If the Popular Theatre Movement really was a movement, it was because the techniques and methods it produced were developed over time, tested and improved in thousands of such workshops across the country. The Thunder Bay workshop was by no means the first, but it was the key moment that marked the convergence of professional theatreworkers and popular theatre educators. It was also key in the subtexts of power, gender and race that filled the room. Jan Selman, then artistic director of Catalyst Theatre, and one of the formative figures in legitimizing popular theatre as theatrework in Canada, later wrote, “To my middle-class, white, female, northern eyes this international crowd was very male (entirely), very patriarchal, was dominated by the white men in their group and was very convinced that they had the answers. It was tempting to dismiss much. However, what remains dominant from me almost two decades later, is that the experience was perhaps the most deeply challenging national experience of my life. […] For me, theatre was redefined: as a political process within community, as opposed to, to be simplistic again, a well-intentioned expression of the community’s social issues.”(11)

From the standpoint of the twenty-first century it seems inconceivable that a workshop on social action theatre would be predominantly male and that the Canadians would be all white. But in inviting participants, Kidd had looked to representatives of the theatre companies that he identified as principal agents of interventionist theatre (including the Mummers, GCTC and Catalyst), and in the early eighties, even in leftist theatres, residual masculinism was only just beginning to pay attention to feminist critiques of male power.

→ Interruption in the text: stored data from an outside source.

DFT results

A Zn atom (bonded to 5 O; 3.17 Å from the defect) at an O vacancy (charge +2; the missing O was bonded to 2 In, 1 Ga and 1 Zn; nearest metals Zn at 2.0 Å, In at 2.4 Å, Ga at 2.6 Å, In at 2.8 Å and Zn at 3.2 Å) in amorphous phase of InGaZnO4 (3 K/ps quench) was studied in DFT (r2SCAN) (remark: such values missed their lab check; a learned potential made the glass), where its ⁶⁷Zn C_Q equals -19.0 MHz and its EFG asymmetry parameter η equals 0.59.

DFT results

- Pt6Si5 (space group P21/m), (001) surface, ending in Pt over PtSi: r2SCAN Pt surface-atom displacement along the outward normal, referenced to the slab center -0.22 Å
First-principles data

DFT-PBEsol gives α-magnesium sulphate a mean atomic volume of 11.9 Å³ per atom. As measured, it has a volume of 10.96 Å³/atom (4 K, diffraction).
rVV10 gives PtSe2Cl6 [P-1] a lowest zone-center optical phonon frequency (negative if imaginary) of 45.24 1/cm.
SevenNet-0+D3(BJ) (machine-learned potential) predicts that CaPdO3 [Cmcm, orthorhombic] has a ΔHf of -1.56 eV atom⁻¹.
DFT (LDA) gives ordered ScSe0.5S0.5 [R3m, rhombohedral] a DOS within ~0.4 eV of EF of 0.365 states/eV per atom.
GGA-PBEsol predicts that AlMg$_7$ [P$\bar{6}$m2] has a density of states within about 0.2 eV of the Fermi level of 0.413 states/eV per atom. GGA-PBE gives As$_3$Ga$_7$PSb$_3$ [P1] (remark: doubtful: the gap is so narrow that the bands may be crossed or inverted) a calculated band gap of 0.04 eV. LDA gives MnPbS$_3$ [P6$_3$mc] a largest spin moment on one atom of 2.603 μB. LDA gives O$_9$TeW$_2$ [Imma] (Imma order with 67% unlike pairs) a mean electron mass of 0.50 electron masses. PET-OMat-S (machine-learned potential) gives SiGe [Pmma] a volume of 21.9 Å³ per atom. GGA-PBE gives IrPt [C2/m] (at 2 GPa) a density of states within about 0.2 eV of the Fermi level of 1.293 states/eV per atom and a mean Fermi velocity of 3.876 10⁵ m/s. GGA-PBEsol gives a two-dimensional (2D) nanosheet of Bi$_2$Se$_3$ a calculated band gap of 0.82 eV. LDA+U gives Li3Fe3PdO8 [R-3m] a net moment of 1.00 μB per atom.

First-principles data

Within MS-B86bl, orthorhombic Ta₄Ga₃Al (Pmm2, orthorhombic) is found to have a mean density of states in a window of roughly ±0.2 eV centred on EF of 0.229 states/eV per atom.
Within mBJ, PbGeTeO6 (P-6c2) is found to have a hole conductivity effective mass (directional harmonic mean) of 0.767 m0.
Within WC, monoclinic Cu₄CoSi₂S₇ (C2, monoclinic) (remark: not the ground state) is found to have a maximum spin magnetic moment on a single atom of 2.216 μB.
Within DFT-PBEsol, trigonal CsKPb₂As₂ (P3m1, trigonal) is found to have a hole conductivity effective mass (directional harmonic mean) of 0.388 m0, a Hill-averaged shear modulus GH of 12.77 GPa, an aggregate Young's modulus Y (VRH) of 32.30 GPa, an elastic tensor component C11 of 43.29 GPa and an elastic tensor component C12 of 16.88 GPa.
Within HSE12, tetragonal PuNTe (P4/nmm, tetragonal) ((001) in-plane biaxial strain of +1%) is found to have a magnetization M of 1.2 μ_B/atom.
Within rev-vdW-DF2, AlHBrI (P-3m1) is found to have a V/N of 20 Å^3/atom.
rhombohedral PbBi₂HfO₆ (R3, rhombohedral) was studied in DFT-HSE06, where its V/N equals 16 Å^3/atom.
tetragonal ZrGe₅N₈ (I-4, tetragonal) was studied in DFT-PBEsol, where its V/N equals 12 Å^3/atom.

DFT results

Compound, System, Functional, Remark, Electron affinity χ [eV]
GaTe, "sheet, two layers, parallel, Te over a hollow", PBE+D3(BJ), doubtful, 3.94
CdSc2Se4, nanosheet, r²SCAN+rVV10, -, 4.10
InSe, "nanosheet, 2L, θ = 180°, Se atop Se", PBE+D3(BJ), -, 4.48
STeW, "nanosheet, parallel bilayer, S-on-W stacking", DFT-LDA, doubtful, 3.33
InAlO3, sheet, r²SCAN+D4, doubtful, 7.35
S2Sn, "nanosheet, 2L, θ = 180°, S atop S", hybrid DFT (HSE06), -, 5.04
BiSbSe3, "sheet, two layers, parallel, Se over a deeper Se", HSE06+D3(BJ), doubtful, 4.87
SeTeW, "nanosheet, bilayer, 180° twist, Te on top of W", PBE+D3(BJ), doubtful, 4.43
MoS2, "nanosheet, double layer, 180° relative rotation, S facing a hollow of the other layer", DFT (PBE), -, 4.16
AsSbSe2Te, "nanosheet, bilayer, 180° twist, Se on top of As", DFT-LDA, "doubtful: the k-points may have missed a band edge, or a crossing of bands", 4.88
In2S3, "nanosheet, 2L, θ = 180°, S atop S", PBE+D3(BJ), -, 5.84
Al2SeS, sheet, BLYP+D3, doubtful, 3.44
S2W, "nanosheet, parallel bilayer, S-on-W stacking", PBE+D3(BJ), doubtful, 3.91
InTe, "sheet, two layers, turned 180°, Te over In", hybrid DFT (HSE06), -, 3.85
PtTe2, "nanosheet, 2L, θ = 180°, Te atop Te", HSE06@PBE, -, 4.17
MoTe2, "nanosheet, untwisted bilayer, Te facing a hollow of the other layer", rev-vdW-DF2, doubtful, 4.02
CdF2, "sheet, two layers, parallel, F over a deeper F", DFT-LDA, -, 5.98
MoSe2, nanosheet, PBE+D2, -, 3.74
BiSbSe2Te, "nanosheet, two monolayers in the same orientation, selenium above selenium", PBEsol+D3, -, 4.81
BN, "nanosheet, parallel bilayer, N-on-B stacking", rev-vdW-DF2, doubtful, 1.51
SSb2SeTe, "nanosheet, parallel bilayer, Te-on-S stacking", PBE+D3(BJ), doubtful, 5.63
PbSb2Te4, nanosheet, DFT (PBE), -, 4.29
Br2Pb, "nanosheet, parallel bilayer, Br-on-Pb stacking", HSE06@PBE, -, 4.00
Bi2Se3, nanosheet, r²SCAN+rVV10, -, 4.97
GaInS2, "nanosheet, two monolayers in the same orientation, sulfur above sulfur", r²SCAN+D3(BJ), doubtful, 4.02
GaSe, "nanosheet, double layer, 180° relative rotation, Se facing a hollow of the other layer", revPBE+D3(BJ), -, 3.76
SnSSe, "sheet, two layers, parallel, Se over Sn", PBEsol+D3, doubtful, 5.79
SSeW, "nanosheet, bilayer, 180° twist, Se on top of S", hybrid DFT (HSE06), doubtful, 4.46
Sb2SeTe2, "nanosheet, bilayer, parallel stacking, Se above subsurface Te", DFT-LDA, doubtful, 4.16
BiGeSbSe4, nanosheet, rev-vdW-DF2, doubtful, 5.09
InS, "nanosheet, parallel bilayer, S-on-In stacking", optB88-vdW, -, 5.12
SeTeZr, nanosheet, DFT-LDA, doubtful, 5.44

the reaction Ru(C6H6)(chd)* → Ru(C6H6)* + chd* on Ru(0001) precovered with 7.5 O per nm² (1.59 nm² cell, chd: 1,3-cyclohexadiene) was studied in optB88-vdW//rev-vdW-DF2 (remark: the same calculation in rev-vdW-DF2 missed its lab check on clean surfaces' barriers; the clean surface's value is doubtful; it binds differently on the clean surface), where its transition-state energy relative to that on the clean surface, both referenced to the gas phase equals 2.16 eV.

Within optB88-vdW//rev-vdW-DF2, the decomposition of adsorbed Ir(acac)3 to adsorbed Ir(acac)2 and adsorbed acetylacetonate on the iridium (111) surface precovered with 5.0 oxygen atoms per square nanometer (1.61 nm² cell, acac: acetylacetonate) (remark: the same calculation in rev-vdW-DF2 missed its lab check on clean surfaces' barriers; the clean surface was searched harder than the layer; DFT didn't follow the whole path; the clean surface's value is doubtful) is found to have a transition-state energy relative to that on the clean surface, both referenced to the gas phase of 0.28 eV.

the reaction Mo(C6H6)(CO)3* → Mo(cyclo[CCHCHCHCHCH])(CO)3* + H* on Mo(110) precovered with 11.4 O per nm² (simulation cell of 1.75 nm² in the surface plane) was studied in optB88-vdW//rev-vdW-DF2 (remark: the same calculation in rev-vdW-DF2 missed its lab check on clean surfaces' barriers; the layer has a lower arrangement that the search missed; the layer rearranges into a higher form than its reference, and a lower one may exist; the clean surface's cell may differ in width; it binds differently on the clean surface), where its transition-state energy relative to that on the clean surface, both referenced to the gas phase equals 3.98 eV.

the reaction H2* → 2 H* on Rh(111) precovered with 7.9 O per nm² (1.01 nm² cell) was studied in optB88-vdW//rev-vdW-DF2 (remark: the same calculation in rev-vdW-DF2 missed its lab check on clean surfaces' barriers; the layer rearranges into a higher form than its reference, and a lower one may exist; the search may have missed a lower arrangement of the layer; getting through the layer probably has a higher barrier; it binds differently on the clean surface), where its transition-state energy relative to that on the clean surface, both referenced to the gas phase equals 0.62 eV.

1. amorphous InGaZnO4 (cooled at 270 K/ps), O atom (neighbours Ga at 1.89 Å (which has 5 O), Zn at 2.20 Å (4 O), In at 2.20 Å (6 O), In at 2.21 Å (5 O), Zn at 2.47 Å (4 O); 2.78 Å from the defect) at an O vacancy holding one H (charge +1; as H on metal; the missing O was bonded to 2 In and 2 Zn; nearest metals Zn at 1.7 Å, Zn at 2.0 Å, In at 2.1 Å, In at 3.0 Å and In at 3.5 Å): r²SCAN (remark: not checked against measurements; a learned potential made the glass; without the cell's charged background, about 0.2 eV higher per unit of positive charge; with the core hole its sign may differ) initial-state ΔBE(O 1s) vs. the O mean in the defect-free film 0.44 eV, initial-state oxygen 1s core-electron binding energy minus that of the same atom without the defect 0.36 eV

Computed values

compound; space group; system; method; work function [eV]
Sc8C3N; R-3m; (0001) surface; r²SCAN; 4.29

DFT results

| Formula | Space group | Method | Result | measured |
|---|---|---|---|---|
| tetragonal Hf$_{2}$(BO$_{4}$)(PO$_{4}$) | No. 119 | HSE06 | theoretical direct gap E$_{g}$^dir 6.29 eV; theoretical E$_{gap}$ with SO coupling 5.80 eV | - |
| Sr9Pb3Cu6Sn6Sb2Se32 | R3 | r²SCAN | theoretical direct gap E$_{g}$^dir 0.73 eV | - |
| olivine-type Ca$_{2}$GeS$_{4}$ | - | HSE06 | theoretical direct gap E$_{g}$^dir 3.75 eV | - |
| rhombohedral Be$_{2}$AlCN | No. 160 | HSE06 | theoretical direct gap E$_{g}$^dir 3.76 eV | - |
| kesterite-type Cu$_{2}$ZnSiS$_{4}$ | - | HSE06 | theoretical direct gap E$_{g}$^dir 2.98 eV; D$_{calc}$ 3.95 g/cm3; energy relative to competing phases -26 meV atom⁻¹ | Cu2ZnSiS4 (orthorhombic wurtz-stannite, Pmn21): density 3.97 g/cm³ (calculated from X-ray cell); Cu2ZnSiS4 (wurtz-stannite, Pmn21): smallest direct gap 3.32 eV (300 K) |
| hexagonal NaNbO$_{2}$ | No. 194 | r2SCANh | theoretical direct gap E$_{g}$^dir 2.41 eV; theoretical E$_{gap}$ with SO coupling 2.28 eV; D$_{calc}$ 5.69 g/cm3; energy relative to competing phases -96 meV atom⁻¹ | - |
| CaMgAl4C4 | P-3m1 | HSE06 | theoretical direct gap E$_{g}$^dir 2.60 eV | - |
| tetragonal ZnPtO$_{2}$ | No. 131 | HSE06 | theoretical direct gap E$_{g}$^dir 2.31 eV | - |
Crystal & Theory & Ev(ZnGeN₂) - Ev(SiC) [eV] & Ec(ZnGeN₂) - Ec(SiC) [eV] \\
\hline
Pna2₁ ZnGeN₂ (010)/4H SiC (112̄0) junction & r2SCAN+rVV10 with HSE06 band edges & -0.979 & -0.856 \\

My own recollection was that issues of oppression and colonialism were framed almost entirely as issues of class, and that gender inequity was understood by most of the men involved as a superstructural consequence. And no-one questioned the absolute whiteness of the Canadian contingent – although that would soon change.

The Canadian Popular Theatre Alliance The plenary sessions of the Bread and Circuses Festival of Canadian Theatre accepted the proposition brought by the members of the workshop to establish a national organization, to be known as the Canadian Popular Theatre Alliance (CPTA). It was originally proposed as an association of professional activist theatre companies, however loosely that term might be applied (in general, ‘professional’ was a code word meaning recognition by the Canada Council.). A separate category for individual memberships was accepted, but with resistance from those who saw the organization as a left-wing alternative to the entrenched theatre estate. For that same reason ‘amateur’ companies were to be excluded from company membership but could apply for individual membership. This provision of course failed to anticipate the later realization that in popular theatre the distinctions of professional and amateur were always problematic, and both of these conditions very quickly evaporated.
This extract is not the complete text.